Python code to do breadth-first discovery of a non-binary tree


My problem: I have a known root node that I'm starting with and a specific other target node that I'm trying to find the shortest path to. I'm trying to write Python code to implement the Iterative Deepening Breadth-First Search algo, up to some max depth (say, 5 vertices).

However, there are two features that (I believe) make this problem unlike virtually all the other SO questions and/or online tutorials I've been able to find so far:

  1. I do not yet know the structure of the tree at all: all I know is that both the root and target nodes exist, as do many other unknown nodes. The root and target nodes could be separated by one vertice, by 5, by 10, etc. Also, the tree is not binary: any node can have none, one, or many sibling nodes.

  2. When I successfully find a path from the root node to the target node, I need to return the shortest path between them. (Most of the solutions I've seen involve returning the entire traversal order required to locate a node, which I don't need.)

How would I go about implementing this? My immediate thought was to try some form of recursion, but that seems much better-suited to Depth-First Search.

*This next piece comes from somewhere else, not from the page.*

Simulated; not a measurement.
{"formula": "RhPdGe2", "space_group": "Pmc2_1", "property": "electric field gradients and quadrupole couplings", "method": {"name": "r²SCAN", "program": "our DFT code", "known_error": "In our tests on 74 crystals, 83 quadrupole couplings of various elements lay typically 10% from the measured ones, and within 25% four times in five, though small ones can be far off."}, "notes": ["The gradients are for atoms at rest. Vzz is the tensor's principal value of largest size. A coupling is the size of eQVzz/h, for the isotope's tabulated quadrupole moment Q (Stone, IAEA, INDC(NDS)-0833, 2021). A site's number counts its element's sites in the structure's order.", "The gradient at Pd is what is left of large parts that cancel. In our repeats of gradients over 0.3 × 10²¹ V/m² that passed our other checks, our DFT code's and VASP's sizes differed by over a quarter at 3 of 36 sites of Pd and 12 of 55 of Pt."], "caution": "Some of these results are doubtful; see the notes after them.", "structure": {"cell": {"a": 3.52, "b": 6.305, "c": 5.622}, "sites": [["Rh", "2a", 0, 0.0524, 0], ["Pd", "2b", 0.5, 0.4442, 0.0035], ["Ge", "2a", 0, 0.3175, 0.3177], ["Ge", "2b", 0.5, 0.1629, 0.6931]], "relaxed_in": "r²SCAN", "starting_structure": "a calculated one from the Open Quantum Materials Database"}, "values": {"sites": {"Rh": {"Vzz_1e21_V_per_m2": 3.19, "asymmetry": 0.35}, "Pd": {"Vzz_1e21_V_per_m2": 4.28, "asymmetry": 0.37, "isotope": "105Pd", "quadrupole_coupling_size_MHz": 68.3, "highest_NQR_line_MHz": 20.0}, "Ge1": {"Vzz_1e21_V_per_m2": -8.54, "asymmetry": 0.38, "Vzz_axis": "at 17° to its shortest bond (to Rh)", "isotope": "73Ge", "quadrupole_coupling_size_MHz": 40.5, "highest_NQR_line_MHz": 6.67}, "Ge2": {"Vzz_1e21_V_per_m2": 8.3, "asymmetry": 0.56, "Vzz_axis": "at 85° to its shortest bond (to Rh)", "isotope": "73Ge", "quadrupole_coupling_size_MHz": 39.3, "highest_NQR_line_MHz": 6.39}}}, "ground_state": {"method": "r²SCAN", "program": "our DFT code", "energy_above_hull_meV_per_atom": 0, "magnetic_order": "none"}, "notes_on_the_results": {"notes": ["By Löwdin's projections, Ge1's p orbital along the axis of Vzz holds 0.98 electrons, and the two across it 0.86 each on average; Ge2's p orbital along the axis of Vzz holds 0.83 electrons, and the two across it 0.93 each on average. These counts move charge from anions to cations, so they compare only between sites with like neighbours, and to about 0.03 electron. In our tests an imbalance of under 0.2 electron followed the gradient poorly.", "At Rh and Pd, a coarser mesh of k-points may change the gradient by up to a quarter, or by 0.04 × 10²¹ V/m² where it is small."]}, "run_times": {"this_property": ["Our DFT code, r²SCAN single point with electric field gradients, 2 runs (8 atoms): 27 s (1,456 k-points) and 39 s (3,192 k-points) on 16 vCPUs (AMD EPYC).", "Our DFT code, r²SCAN single point (8 atoms, 672 k-points): 62 s on 4 vCPUs (AMD EPYC).", "Together these used 22 vCPU-minutes."]}}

TLDR: In the example tree below (apologies for ugly design), I want to traverse it from Root to Target in alphabetical order. (This should result in the algorithm skipping the letters K and L, since it will have found the Target node immediately after J.) I want the function to return:

[Root, B, E, H, Target]

enter image description here


Solution

  • You're basically looking for the Dijkstra algorithm. Dijkstra's algorithm adapts Breadth First Search to let you find the shortest path to your target. In order to retrieve the shortest path from the origin to a node, all that needs to be stored is the parent for each node discovered

    Let's say this is your tree node:

    class TreeNode:
        def __init__(self, value, children=None, parent=None):
            self.value = value
            self.parent = parent
            self.children = [] if children is None else children
    

    This function returns the path from the tree root node to the target node:

    from queue import Queue
    
    def path_root2target(root_node, target_value):
        def build_path(target_node):
            path = [target_node]
            while path[-1].parent is not None:
                path.append(path[-1].parent)
            return path[::-1]
        q = Queue()
        q.put(root_node)
        while not q.empty():
            node = q.get()
            if node.value == target_value:
                return build_path(node)
            for child in node.children:
                child.parent = node
                q.put(child)
        raise ValueError('Target node not found')
    

    Example:

    >>> D = TreeNode('D')
    >>> A = TreeNode('A', [D])
    >>> B = TreeNode('B')
    >>> C = TreeNode('C')
    >>> R = TreeNode('R', [A, B, C])
    >>> path_root2target(R, 'E')
    ValueError: Target node not found
    >>> [node.value for node in path_root2target(R, 'D')]
    ['R', 'A', 'D']
    

    If you want to return the node values (instead of the nodes themselves, then just modify the build_path function accordingly.